At age 48, Landon was nominated on the first ballot at the June convention in Cleveland. His running mate was Chicago Daily News publisher Frank Knox.

For a while it looked as if he truly might have a chance after the first post-conventions Gallup poll gave FDR only 51.8 percent to Landon's 48.2, with an electoral-vote majority for the Republican. The Post editorially foresaw ''the closest election since 1916.''

But scientific polling then was an infant industry, and GOP politicians of any ability knew different. And so they tried to frighten the voters as Election Day neared with the specter of Social Security. In Toledo, I reported, they began passing out official-looking notices (and tucking them into pay envelopes of blue-collar workers) announcing in ominous words coming ''pay deductions'' because the new system would go into effect next Jan. 1. GOP national chairman J. D. M. Hamilton charged that the New Deal intended to put dog tags around the necks of the 25 million Americans soon to be covered. In the end Gallup did predict a big FDR victory, but the Literary Digest, long an influential wide-circulation magazine, committed publishing suicide by predicting a sweeping Landon win.

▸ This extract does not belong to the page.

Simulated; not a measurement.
{"formula": "Rb2USe3S", "space_group": "Immm", "property": "effective masses", "method": {"name": "r²SCAN+rVV10 without spin–orbit coupling or phonons, as the bare bands' conductivity masses, averaged over each edge's carriers at 300 K", "program": "The DFT code and BoltzTraP2 26.3.1", "known_error": "We have no test on f bands, whose masses depend strongly on the functional."}, "notes": ["A carrier's mass is the harmonic mean over directions.", "The distance to the next band is the least at one k-point, among the states within 0.1 eV of the edge.", "Values are capped at 50 mₑ. A heavier mass is only rough, and the interpolation's noise can make it far too light.", "In reality an actinide's 5f bands are much changed by spin–orbit coupling and by correlation, which are left out, so the figures for any edge that is made of them are only a rough guide.", "Coordinates of k are in the reciprocal axes of the conventional cell.", "The remaining notes are on the crystal's structure and ground state.", "With spin–orbit coupling a gap in r²SCAN+rVV10 is usually too narrow, so it needn't be nearer the real one than the gap without."], "caution": "The crystal's structure or ground state is in some doubt; see the notes after the results.", "structure": {"cell": {"a": 5.138, "b": 5.391, "c": 17.019}, "sites": [["Rb", "4i", 0, 0, 0.3552], ["U", "2a", 0, 0, 0], ["Se", "2d", 0.5, 0, 0.5], ["Se", "4i", 0, 0, 0.1526], ["S", "2b", 0, 0.5, 0.5]], "relaxed_in": "r²SCAN+rVV10", "starting_structure": "a calculated one from the Alexandria database"}, "values": {"electron_mass_mₑ": 2.4, "electron_masses_by_direction_mₑ": {"along a": 1.6, "along b": 1.7, "along c": "over 50"}, "electron_density_of_states_mass_mₑ": 6.0, "effective_density_of_conduction_states_at_300_K_per_cm3": 3.7e+20, "conduction_bottom_at": "zone-boundary point k = (0.5, 0.5, 0)", "distance_to_the_next_conduction_band_eV": 0.0, "hole_mass_mₑ": 0.88, "hole_masses_by_direction_mₑ": {"along b": 0.54, "along c": 0.96, "along a": 2.0}, "hole_density_of_states_mass_mₑ": 1.4, "effective_density_of_valence_states_at_300_K_per_cm3": 4e+19, "valence_top_at": "zone-boundary point k = (0.5, 0.5, 0)", "distance_to_the_next_valence_band_eV": 0.17}, "ground_state": {"method": "r²SCAN+rVV10", "program": "dft", "energy_above_hull_meV_per_atom": 50, "magnetic_order": "none"}, "notes_on_the_results": {"notes": ["Electrons, whose edge lies at the zone-boundary point k = (0.5, 0.5, 0): 1.57 mₑ along a, 1.69 along b and over 9900 along c, with a harmonic mean of 2.44. Their density-of-states mass, with all bands and valleys, is 6.03 mₑ. Two bands meet at the edge, to within 5 meV.", "The remaining notes are on the crystal's structure and ground state.", "In r²SCAN+rVV10, a gap as narrow as this crystal's is often half the real one, or less.", "Spin–orbit coupling takes the ground state's density of states at the Fermi level from 0.00 to 0.06 per eV per atom."]}, "run_times": {"this_property": ["r²SCAN+rVV10 single point with band energies (7 atoms, 120 k-points, bands at 48 k-points): 13 s on 4 vCPUs (AMD EPYC).", "r²SCAN+rVV10 single point with band energies, 5 runs (7 atoms, 120 k-points): from 5 s (bands at 211 k-points) to 34 s (bands at 320 k-points) on 16 vCPUs, summing to 69 s.", "BoltzTraP2, band interpolation and Boltzmann transport (7 atoms, 7 bands, 678 irreducible k-points): 18 s on 4 vCPUs (Intel Xeon).", "Together these used 20 vCPU-minutes."]}}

As the campaign came to a climax, Landon swung through Toledo, where I had gotten a job as a reporter for the News-Bee (a paper that survived for only two more years). The candidate left his train for a motorcade, and thanks to a News-Bee photographer I have a record of the occasion: a photo of Landon in his convertible and of me, the skeptical kid reporter of 25, standing among others at one side. Some three decades later when I was at The Post I sent the print to the governor in Kansas, asking for an autograph. He proved that the FDR landslide had not deprived him of his sense of humor: ''For Chalmers M. Roberts,'' he wrote, ''his first presidential campaign and he got to Washington. With best wishes, Alf M. Landon.''

On election night the streets of Toledo were thronged as citizens snatched up newspaper extras, though radios by then were common. FDR carried Ohio this time by more than 600,000 votes; nationally he won 60.8 percent of the popular vote to Landon's 36.5, with fragments for minor candidates.

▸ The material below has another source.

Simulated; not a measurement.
{"formula": "FePt3", "space_group": "Pm-3m", "property": "pair of antisites", "of": {"defect": "Fe and Pt on each other's sites", "charge": 0}, "method": {"name": "r²SCAN supercell, relaxed in a fixed cell", "program": "dft", "known_error": "It wasn't checked against measurement; in seven tests a larger cell changed it by up to 0.34 eV, and may change it by more where the two atoms aren't neighbours or leave their sites."}, "notes": ["Two nearby atoms of unlike elements, from among Fe and Pt, were exchanged in an antiferromagnetic supercell of 64 atoms that repeats every 11.0 Å, and all atoms were relaxed in the fixed cell.", "The values leave out spin–orbit coupling.", "The remaining notes are on the crystal's structure and ground state.", "A non-collinear magnetic order, of which none was calculated, may be lower.", "r²SCAN can give a metal moments that are too large, or that the real one lacks, and can choose the wrong order."], "caution": "The crystal's structure or ground state is in some doubt; see the notes after the results.", "values": {"energy_to_exchange_two_nearby_atoms_eV": 1.01}, "structure": {"cell": {"a": 3.884}, "sites": [["Fe", "1a", 0, 0, 0], ["Pt", "3c", 0, 0.5, 0.5]], "relaxed_in": "r²SCAN", "starting_structure": "a measured one from the Crystallography Open Database"}, "ground_state": {"method": "r²SCAN", "program": "dft", "energy_above_hull_meV_per_atom": 0, "magnetic_order": "antiferromagnetic"}, "notes_on_the_results": {"notes": ["The cheapest pair is Fe–Pt (2.76 Å), whose exchange takes 1.01 eV.", "The mean distance to the atoms that were nearest to each site goes from 2.75 to 2.77 Å with Pt on Fe's site (11 Pt and 1 Fe, which end at 2.65 to 2.83 Å) and from 2.75 to 2.73 Å with Fe on Pt's site (9 Pt and 3 Fe, which end at 2.65 to 2.89 Å).", "The exchanged atoms' moments: Fe +3.5 μB, against −3.6 on its own site. Each is counted in a sphere whose size follows the atom's shortest bond, so part of a change can come from that. It has a net moment of 9.33 μB.", "A learned potential (PET-OMat) gave DFT its first guesses, and found no other low minimum by pushing the atoms around this pair, leaving aside any in which it goes back. Also relaxed: Fe–Pt (2.74 Å), 0.12 eV higher.", "The remaining notes are on the crystal's structure and ground state.", "Learned potentials relaxed some other structures of this formula and put them higher, and DFT didn't calculate them, so one may still be lower.", "In its magnetic order, a distortion strains the crystal by up to 0.8%, which is averaged out in the structure that is given."]}, "run_times": {"this_property": ["The learned potential PET-OMat, relaxations of a supercell with an antisite pair (64 atoms, 2 defect positions): 21 s on 16 vCPUs (AMD EPYC).", "r²SCAN relaxation in a fixed cell, 4 runs (64 atoms, 16 k-points, spin-polarised): from 1.7 min (4 steps) to 3.2 min (6 steps) on 16 vCPUs (AMD EPYC), summing to 8.7 min.", "r²SCAN single point, 9 runs (spin-polarised): from 12 s (8 atoms, 1,152 k-points) to 11 min (64 atoms, 144 k-points) on 16 vCPUs (AMD EPYC), summing to 28 min.", "r²SCAN single point (8 atoms, 128 k-points, spin-polarised): 10 s on 4 vCPUs (AMD EPYC).", "Together these used 9.8 vCPU-hours.", "Its runs, timed or not, include those on the perfect crystal."]}}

It was back to Kansas for Alf Landon, and he's been there ever since, horseback riding well past his 90th birthday, a cheerful and unembittered Republican. The only thing he couldn't believe, his daughter told me a while back, was that Kansas would ever elect a woman to the Senate, least of all his own daughter.

The political lesson of 1936, however, really has more to do with FDR's second-term landslide than with Landon, the victim. FDR misinterpreted his huge ''mandate'' as a ''go'' for his plan to ''pack'' the Supreme Court, that body of "nine old men," who had been striking down his first-term social legislation as unconstitutional. It was his worst political error, an exercise in the arrogance of power, and compounded by his ''cover story'' that more justices were needed because of the heavy burden of court business.

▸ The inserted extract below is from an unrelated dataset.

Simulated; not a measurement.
{"formula": "K6OBr2Cl2", "space_group": "C2/m", "property": "electric field gradients and quadrupole couplings", "method": {"name": "r²SCAN+rVV10", "program": "dft", "known_error": "In our tests on 74 crystals, 83 quadrupole couplings of various elements lay typically 10% from the measured ones, and within 25% four times in five, though small ones can be far off."}, "notes": ["The gradients are for atoms at rest. Vzz is the tensor's principal value of largest size. A coupling is the size of eQVzz/h, for the isotope's tabulated quadrupole moment Q (Stone, IAEA, INDC(NDS)-0833, 2021). A site's number counts its element's sites in the structure's order.", "The remaining notes are on the crystal's structure and ground state.", "The gap in r²SCAN+rVV10 is typically 20 to 30% too narrow, by our tests."], "caution": "Some of these results are doubtful; see the notes after them.", "structure": {"cell": {"a": 7.776, "b": 12.718, "c": 7.76, "beta": 109.79}, "sites": [["K", "4i", 0.1991, 0, 0.7944], ["K", "8j", 0.2095, 0.1513, 0.2031], ["O", "2a", 0, 0, 0], ["Br", "4h", 0, 0.1829, 0.5], ["Cl", "4g", 0, 0.3428, 0]], "relaxed_in": "r²SCAN+rVV10", "starting_structure": "a calculated one from the Alexandria database"}, "values": {"sites": {"K1": {"Vzz_1e21_V_per_m2": -1.34, "asymmetry": 0.23, "isotope": "39K", "quadrupole_coupling_size_MHz": 1.95, "highest_NQR_line_MHz": 0.985}, "K2": {"Vzz_1e21_V_per_m2": -3.33, "asymmetry": 0.7, "isotope": "39K", "quadrupole_coupling_size_MHz": 4.86, "highest_NQR_line_MHz": 2.62}, "O": {"Vzz_1e21_V_per_m2": 1.32, "asymmetry": 0.78, "isotope": "17O", "quadrupole_coupling_size_MHz": 0.819, "highest_NQR_line_MHz": 0.224}, "Br": {"Vzz_1e21_V_per_m2": -1.84, "asymmetry": 0.86, "isotope": "79Br", "quadrupole_coupling_size_MHz": 13.7, "highest_NQR_line_MHz": 7.65}, "Cl": {"Vzz_1e21_V_per_m2": 0.92, "asymmetry": 0.13, "Vzz_axis": "towards a neighbouring K", "isotope": "35Cl", "quadrupole_coupling_size_MHz": 1.82, "highest_NQR_line_MHz": 0.912}}}, "ground_state": {"method": "r²SCAN+rVV10", "program": "dft", "energy_above_hull_meV_per_atom": 42, "magnetic_order": "none"}, "notes_on_the_results": {"notes": ["By Löwdin's projections, Cl's p orbital along the axis of Vzz holds 1.93 electrons, and the two across it 1.94 each on average. These counts move charge from anions to cations, so they compare only between sites with like neighbours, and to about 0.03 electron. In our tests an imbalance of under 0.2 electron followed the gradient poorly.", "Where the asymmetry is near 1, Vzz's sign and axis say little."]}, "run_times": {"this_property": ["r²SCAN+rVV10 single point with electric field gradients (11 atoms, 5×5×5 k-mesh): 10 s on 16 vCPUs (Intel Xeon).", "r²SCAN+rVV10 single point (11 atoms, 5×5×5 k-mesh): 11 s on 16 vCPUs (Intel Xeon).", "Together these used 5.6 vCPU-minutes."]}}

The whole second-term business sort of reminds me of Richard Nixon's Watergate cover-up after his big ''mandate'' and, once more, of Ronald Reagan's use of his ''mandate'' to do what he wanted to do, public opinion and the Constitution to one side, in what became the Iran-contra affair.

Maybe we ought to institute a ''verdict'' vote at the end of a second presidential term, a sort of ''satisfactory'' or ''unsatisfactory'' pair of boxes to be checked by the voters as they elect his successor. It's the only way I can think of to check the excesses of those ''mandates.'' I wonder if Alf Landon wouldn't like the idea.